Individual Differences in Achievement Goals among Young Children


  • This research was supported by NICHD Postdoctoral Training grant no. HD07205 to the Department of Psychology at the University of Illinois, Urbana-Champaign. The authors are grateful to Dorothy Black, Joelle Greene, and Audrey Wessler for help with coding and analyzing the speech data, and to Kathleen M. Cain for helpful comments on the manuscript. We thank the parents of the children who participated in the study and the teachers and administrators of the Lower School at the University of Chicago Laboratory Schools for their support. We also greatly appreciate the thoughtful comments of three anonymous reviewers.

Requests for reprints should be sent to Patricia A. Smiley, Department of Psychology, 550 N. Harvard Ave., Pomona College, Claremont, CA 91711.

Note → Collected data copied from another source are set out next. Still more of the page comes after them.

Calculated properties

r2SCAN+U gives FeVSi2O6 (space group Pbca) an E_f of -2.62 eV atom⁻¹.

DFT-r2SCAN gives a neutral O-site vacancy in ScLiGeO₄ (space group P4₁22) (O-rich) a defect formation enthalpy ΔH_f of 4.30 eV.

DFT-r2SCAN gives Ti4GaC3Sb (space group R3m) a calculated density of 5.81 g cm⁻³, an energy relative to competing phases of 49 meV atom⁻¹, an E_coh of 6.01 eV atom⁻¹ and a total DOS at the Fermi energy of 0.28 per eV per atom.

r2SCAN+rVV10 predicts that ThBa₂As₂Se (space group R3̄m) has an E_f of -1.82 eV atom⁻¹.

DFT-r2SCAN predicts that the (211) face of Ru₂VSc (space group P4/mmm) has a surface energy per unit area of 2.40 J m-2.

r2SCAN+rVV10 gives ZrTiTe4 (space group P2/m) a net spin moment of 0.00 μB/atom.

r2SCAN, from the Fermi surface gives Cu₂SrSi (space group P6₃/mmc) a mean intraband plasma frequency of 5.00 eV.

r2SCAN+rVV10 gives the (100) face of CuThCsPo₃ (space group P2₁/m) a surface energy per unit area of 0.26 J m-2.

r2SCAN+rVV10 predicts that InSr₂O₃Cl (space group P4̄2₁m) has an atomic volume of 17.3 Å³/atom.

r2SCAN+rVV10 predicts that BiLu₂O₂ (space group P3̄m1) has a K_0 of 111 GPa.

DFT-r2SCAN predicts that Co₃Ge₂ (space group R3̄m) has a calculated density of 8.24 g cm⁻³, an energy relative to competing phases of 58 meV atom⁻¹, an E_coh of 4.40 eV atom⁻¹ and a total DOS at the Fermi energy of 0.38 per eV per atom.

r2SCAN+rVV10 gives Ba₅Sb₃ (space group P6₃/mcm) a calculated density of 5.15 g cm⁻³, an energy relative to competing phases of -38 meV atom⁻¹ and an E_coh of 3.70 eV atom⁻¹. As measured, it has a density of 5.25 g/cm³ (Mn5Si3 type, X-ray diffraction).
CdSnSbP(11-1) slab in Cc, terminated by a half-occupied layer of Sb, with Sn, Sb and Sn beneath, from the bulk band edges by DFT-HSE06 -> electron affinity 3.9 eV
ZrNb3O6(21-34) slab in R-3, ZrNb3O6-terminated, with ZrNb3O6 beneath, from the bulk band edges by DFT-r2SCAN -> electron affinity 2.8 eV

Smiley, Patricia A., and Dweck, Carol S. Individual Differences in Achievement Goals among Young Children. Child Development, 1994 65, 1723–1743. Developmental research has generally not found evidence of helpless responses to failure in young children; a prevailing view is that young children lack the cognitive prerequisite for helplessness. However, recent evidence suggests that even preschoolers are vulnerable to helplessness in some situations. In the present study with 4- and 5-year-olds, we tested a goal-confidence model that predicts achievement behavior during failure for older children. We first categorized preschoolers' orientations toward “learning” or “performance” goals based on their preference for a challenging or nonchallenging task. As for older children, goal orientation was independent of ability and predicted cognitions and emotions during failure. Further, consistent with the model, within a learning goal, children displayed the mastery-oriented pattern regardless of confidence level, whereas within a performance goal, children with low confidence were most susceptible to helplessness. These behavior patterns were found on a second task as well. Thus, our findings show that individual differences in achievement goals emerge very early.